Just look at voting during the Jim Crow era. On paper, Black men and Black women had the right to vote after the 15th and 19th Amendments were ratified, respectively. However, in Southern states, literacy tests, poll taxes, and violent intimidation prevented Black people from exercising that right. White lawmakers were desperate to stop communities they viewed as undesirable voting blocs from wielding power at the ballot box.
It was one of the ugliest chapters of our nation’s history. And its legacy still lives on through modern-day restrictions on the right to vote — including burdensome voter ID laws that disproportionately target Black, brown, elderly, student, rural, and low-income voters.
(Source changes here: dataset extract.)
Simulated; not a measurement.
{"formula": "Ba2Mg2GeSi", "space_group": "P-6m2", "property": "refractive index and optical absorption", "method": {"name": "r²SCAN by independent particles, moved to HSE06's gap, without excitons, local fields, phonons or spin–orbit coupling", "program": "dft", "known_error": "In our tests on 54 crystals with direct gaps over 1.2 eV, it missed the refractive index measured below the gap by 3% on average, while Abbe numbers were about a quarter too high, and absorption near the edge was often only half the measured."}, "caution": "The crystal's structure or ground state is in some doubt; see the notes after the results.", "values": {"refractive_index_at_long_wavelengths": 4.19, "electronic_permittivity": 17.6, "refractive_index_at_589_nm": 3.18, "refractive_index_at_589_nm_by_polarisation": {"across c": 3.3, "along c": 2.99}, "birefringence_at_long_wavelengths": 0.027, "birefringence_at_589_nm": 0.311, "abbe_number": null, "onset_of_direct_absorption_at_1_per_μm_eV": 0.51, "onset_above_band_gap_eV": 0.25, "onset_of_direct_absorption_at_10_per_μm_eV": 0.99, "direct_absorption_at_589_nm_per_μm": 47, "efficiency_of_an_ideal_solar_cell_0.5_μm_thick_by_direct_absorption_percent": 3.4}, "structure": {"cell": {"a": 4.712, "c": 9.593}, "sites": [["Ba", "2g", 0, 0, 0.2493], ["Mg", "1c", "1/3", "2/3", 0], ["Mg", "1f", "2/3", "1/3", 0.5], ["Ge", "1d", "1/3", "2/3", 0.5], ["Si", "1e", "2/3", "1/3", 0]], "relaxed_in": "r²SCAN", "starting_structure": "a calculated one from the Open Quantum Materials Database"}, "ground_state": {"method": "r²SCAN", "program": "dft", "energy_above_hull_meV_per_atom": 91, "magnetic_order": "none"}, "notes_on_the_results": {"notes": ["Every transition is moved up by 0.04 eV, which makes the least direct gap 0.35 eV, as in HSE06. The band gap in HSE06 is 0.27 eV, and without phonons nothing is absorbed between the two.", "The transition across r²SCAN's least direct gap, at Γ, is weak: its Kane energy 2|p|²/m is 0.49 eV, as a mean over polarisations (0.73 across c and 0.00 along c). That is summed over the 2 transitions within about 0.03 eV of the lowest. The first transition at that point whose mean Kane energy is 1 eV or more lies 0.13 eV higher.", "Some polarisation reaches 1 per μm at 0.48 eV, and at 0.81 eV all of them do, a spread of 0.33 eV. By axis, it is first reached at 0.81 eV across c and 0.48 eV along c.", "Up to 7 eV, the mean ε₂, smoothed by 0.1 eV, has peaks of 19 at 1.6 eV and 13 at 3.0 eV.", "Light of 589 nm lies above the direct gap, so the index there is the real part of a complex one, which we haven't tested and which can change fast with the wavelength. The mean index doesn't rise from 656 nm to 486, where it is 3.39 and 2.74, so it has no Abbe number.", "Sunlight (AM1.5G) offers 69.0 mA/cm² above the band gap of 0.27 eV, of which a film 500 nm thick on a mirror, with no reflection at its front, absorbs 65.1 by direct transitions. With only the radiative loss of a perfect absorber with that gap, a film's efficiency would be 3.4%.", "Spin–orbit coupling, which is left out, narrows the band gap by 0.05 eV, but hardly changes the least direct one.", "The onsets share the error of HSE06's gap. In our tests on 27 semiconductors to which it gave under 1 eV, HSE06 missed the measured gap by 0.2 eV on average.", "The remaining notes are on the crystal's structure and ground state.", "Another structure of this formula, one from OQMD in space group P4mm, lies 91 meV per atom below the crystal.", "In r²SCAN, a gap as narrow as this crystal's is often half the real one, or less."]}, "run_times": {"this_property": ["HSE06 single point with band energies, 2 runs (6 atoms, 108 k-points): 20 s (bands at 2 k-points) and 24 s (bands at 3 k-points) on 16 vCPUs (AMD EPYC).", "r²SCAN single point with independent-particle optics (6 atoms, 256 k-points, 72 bands, k·p interpolation between the k-points): 25 s on 4 vCPUs (AMD EPYC).", "r²SCAN single point with independent-particle optics (6 atoms, 256 k-points, 1 k-point for the optics, 19 empty bands): 10 s on 4 vCPUs (AMD EPYC).", "Together these used 14 vCPU-minutes."]}}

Where do voter ID laws come from?
In 2002, Congress passed a law that gave states different options for verifying voters’ identities, opening the door for particularly strict requirements. Indiana took the ball and ran with it, enacting what was seen as the strictest voter ID law in the country. In 2008, the Supreme Court upheld it — giving other states the green light to follow suit.
The floodgates opened even further in 2013, when the Supreme Court gutted the Voting Rights Act. States with a history of voting discrimination no longer had to get new voting laws pre-cleared by the Justice Department. That very same day , Texas implemented a strict photo ID requirement for voting. Now, 36 states have voter ID laws, with 19 requiring photo IDs.
Who gets hurt by restrictive voter ID requirements?
Plenty of eligible voters don’t have any form of photo ID, but the numbers are particularly high for certain communities: 25% of voting-age Black Americans, 18% of citizens aged 65 or older, 16% of Latino voters, and 15% of voting-age Americans who make less than $35,000 a year. And the racial turnout gap has grown in states that have passed strict voter ID laws.
If someone can’t take time off work to go get a driver’s license, doesn’t live somewhere where they can take public transit to get to the DMV, or has to pay fees to get an acceptable ID, that requirement serves as a type of poll tax.
And the different types of IDs that states accept can have discriminatory effects. Texas, for example, allows handgun licenses but not student IDs — throwing a roadblock in front of young voters who may not have another way to prove their eligibility.
Do these laws solve any actual problems?
Anti-voter lawmakers claim that strict voting ID mandates can prevent so-called “voter fraud.” But studies have shown that cases of alleged voter impersonation usually come from clerical errors or bad data matching. The same studies found that the incidence rate is extremely low — between 0.0003% and 0.0025%. The Brennan Center claimed it’s more likely an American “will be struck by lightning than that he will impersonate another voter at the polls.”
It’s clear: Harsh voter ID laws limit the freedom to vote, particularly for communities that have already been marginalized.
At Fair Fight Action, we’ll continue to advocate against burdensome and restrictive voter ID mandates — because all eligible voters should be able to make their voices heard at the ballot box.
And you help make this work possible, alongside a team of activists across the country. Thank you for your steadfast support. Side by side, we’ll continue to fight for free and fair elections.